Civil wars thus established their presence and a people characterized by love for the other got involved in killings and corrupt leadership as portrayed by Buenda's son colonel Aureliano Buendia in his dictatorial rule. He was eventually assassinated by a firing squad. The entry of civilization and outward interference are described by the author as having provided avenues for a metamorphosis in deaths, marriages and love affairs. Death rates began to increase and so were marriage breakups that were slightly or majorly influenced by the coming of brothels.
Throughout the entire six generations in the Buenda family, the author is able to note a series of activities that keep recurring typical of human existence.
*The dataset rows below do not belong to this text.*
O 5.27 9.274 15.323
O 10.636 11.1 15.313
O 5.514 2.229 15.481
O 2.581 9.99 15.619
O 8.07 10.208 15.552
O 8.922 4.923 15.685
O 3.384 15.103 15.788
Al 10.596 4.578 16.095
Al 5.039 15.622 16.091
Sr 10.403 13.521 16.165
Sr 5.197 6.754 16.383
Al 9.551 10.358 16.537
O 8.232 1.181 16.647
Sr 1.494 7.834 16.556
Al 4.096 9.839 16.573
Ga 10.024 1.197 16.708
O -0.001 2.921 16.651
Sr 6.754 12.066 16.687
Sr 1.748 16.823 16.701
O 5.16 17.277 16.726
Al 4.671 1.31 16.758
O 2.95 1.44 16.877
Sr 7.164 3.448 16.851
O 10.247 8.927 17.214
O 5.563 14.427 17.29
O 0.264 5.718 17.356
Sr 8.705 6.869 17.407
O 4.487 11.32 17.376
Sr 3.173 13.32 17.478
O 3.67 8.414 17.561
O 9.28 11.731 17.678
O 1.06 14.632 17.842
O 6.609 5.484 17.984
O 0.091 0.494 18.2
O 5.483 2.011 18.2
Te 8.869 7.895 7.222
O 9.788 6.276 7.901
O 3.517 0.845 8.066
O 9.132 1.698 8.074
Sr 0.191 0.357 8.392
Sr 5.359 2.215 8.362
O 3.187 12.841 8.368
O 0.003 12.639 8.829
O 5.341 7.455 9.018
Al 7.064 7.772 9.181
Al 1.713 12.444 9.294
Ga 9.82 14.086 9.314
Ga 4.288 6.025 9.413
Al 9.501 5.719 9.524
Ga 3.724 14.201 9.524
Al 3.461 0.153 9.634
Al 8.873 2.319 9.643
Sr 3.467 9.167 9.608
Sr 8.99 10.969 9.628
O 10.223 15.76 9.614
O 4.78 4.366 9.716
O 2.696 6.8 9.663
O 8.194 13.404 9.722
O 3.628 16.026 9.9
O 7.946 6.503 9.991
O 9.252 4.051 10.055
O 7.17 2.252 10.236
O 7.286 9.193 10.206
O 1.81 10.901 10.218
O 1.818 0.43 10.334
O 4.647 1.229 10.477
O 2.116 13.648 10.487
O 9.89 1.205 10.614
O 5.235 13.695 10.59
O 10.677 6.383 10.701
Al 1.58 6.782 11.036
Al 6.943 13.359 10.992
Sr 6.943 4.555 11.131
Sr 8.61 16.694 11.434
Al 0.606 0.994 11.524
Al 6.098 1.486 11.456
Sr 1.607 15.715 11.462
Sr 3.265 3.034 11.602
O 1.728 8.461 11.594
O 4.598 9.949 11.574
Ga 6.395 10.019 11.626
O 10.095 10.183 11.638
O 7.168 11.7 11.558
Al 1.051 10.113 11.651
Sr 8.948 7.924 11.835
Sr 3.501 12.245 11.936
Sr 7.065 0.072 18.569
Sr 1.645 2.51 18.607
Te 6.95 9.12 18.599
O 1.703 7.391 19.124
O 7.064 12.797 19.125
Ga 5.883 14.251 19.112
Ga 0.553 5.93 19.186
Al 3.404 7.893 19.244
Al 8.754 12.29 19.283
Ga 0.456 14.647 19.543
Al 5.964 5.631 19.599
O 4.403 6.492 19.705
O 9.702 6.623 19.691
O 4.265 13.588 19.732
Sr 10.565 8.984 19.753
Al 10.609 0.237 19.929
Al 5.214 2.372 19.908
O 9.7 13.66 19.87
O 6.431 15.744 19.935
O 1.149 4.464 20.006
Sr 5.007 11.207 20.001
O 8.891 0.309 20.237
O 3.499 2.31 20.258
O 5.6 4.043 20.354
O 3.739 9.137 20.412
O 0.043 16.233 20.437
O 9.136 11.093 20.537
O 6.292 1.263 20.752
O 0.892 1.359 20.755
O 1.579 13.98 20.837
O 6.968 6.28 20.903
Al 7.953 9.896 21.035
Sr 8.449 15.556 21.145
Sr 3.209 4.675 21.154
Al 8.705 6.69 21.18
Al 3.283 13.552 21.23
O 1.074 9.89 21.421
O 8.699 8.416 21.54
Al 7.877 0.928 21.604
Al 2.481 1.675 21.612
O 3.085 11.841 21.587
Sr 5.555 8.201 21.718
O 6.479 10.324 21.749
Sr 0.426 11.996 21.682
Sr 5.107 16.743 21.947
Sr 10.653 3.517 22.018
Ga 2.805 9.882 22.025
O 3.163 0.217 22.218
O 8.547 2.374 22.242
Sr 7.192 4.184 22.344
O 9.161 5.421 22.263
O 3.682 14.829 22.322
Sr 1.684 16.029 22.372
O 7.412 17.124 22.531
O 2.194 3.103 22.56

Garcia is emphasizing the point that the human race is fond of experiencing the same things over and over again. Using the same set of names for males and females throughout the book is bound to implant the notion of a constant repetition of activities since it is very hard to tell the difference between identical names for two individuals. The entry of modernity therefore serves to state the authenticity of Melquiades' predictions about the turbulence and eventual downfall of the village in relation to external interference and civilizations. These predictions have consistently featured throughout the book as the village defiles its innocence towards its failure and crumbling due to civilization and repetition of previous mistakes (Marquez 2).
As the fictional village faces the realities accorded by violent pasts and illusive progress, the Buenda family is as well facing its final chapter of prominence and its members are faced with regrets for the past. These events truly reflect the reality posed by external forces on simple societies and the subsequent failures to keep track of foreign behavior and therefore inviting a cycle of mistakes. In conclusion deaths, violence, strikes and failed romances as described by the plot, therefore validate the thesis statement implying that the entry of civilization and modernity into the arena was instrumental in changing the mentalities of a variety of characters and directly or indirectly relate to the cycle of repetitive activities that shaped the village from the beginning to the end.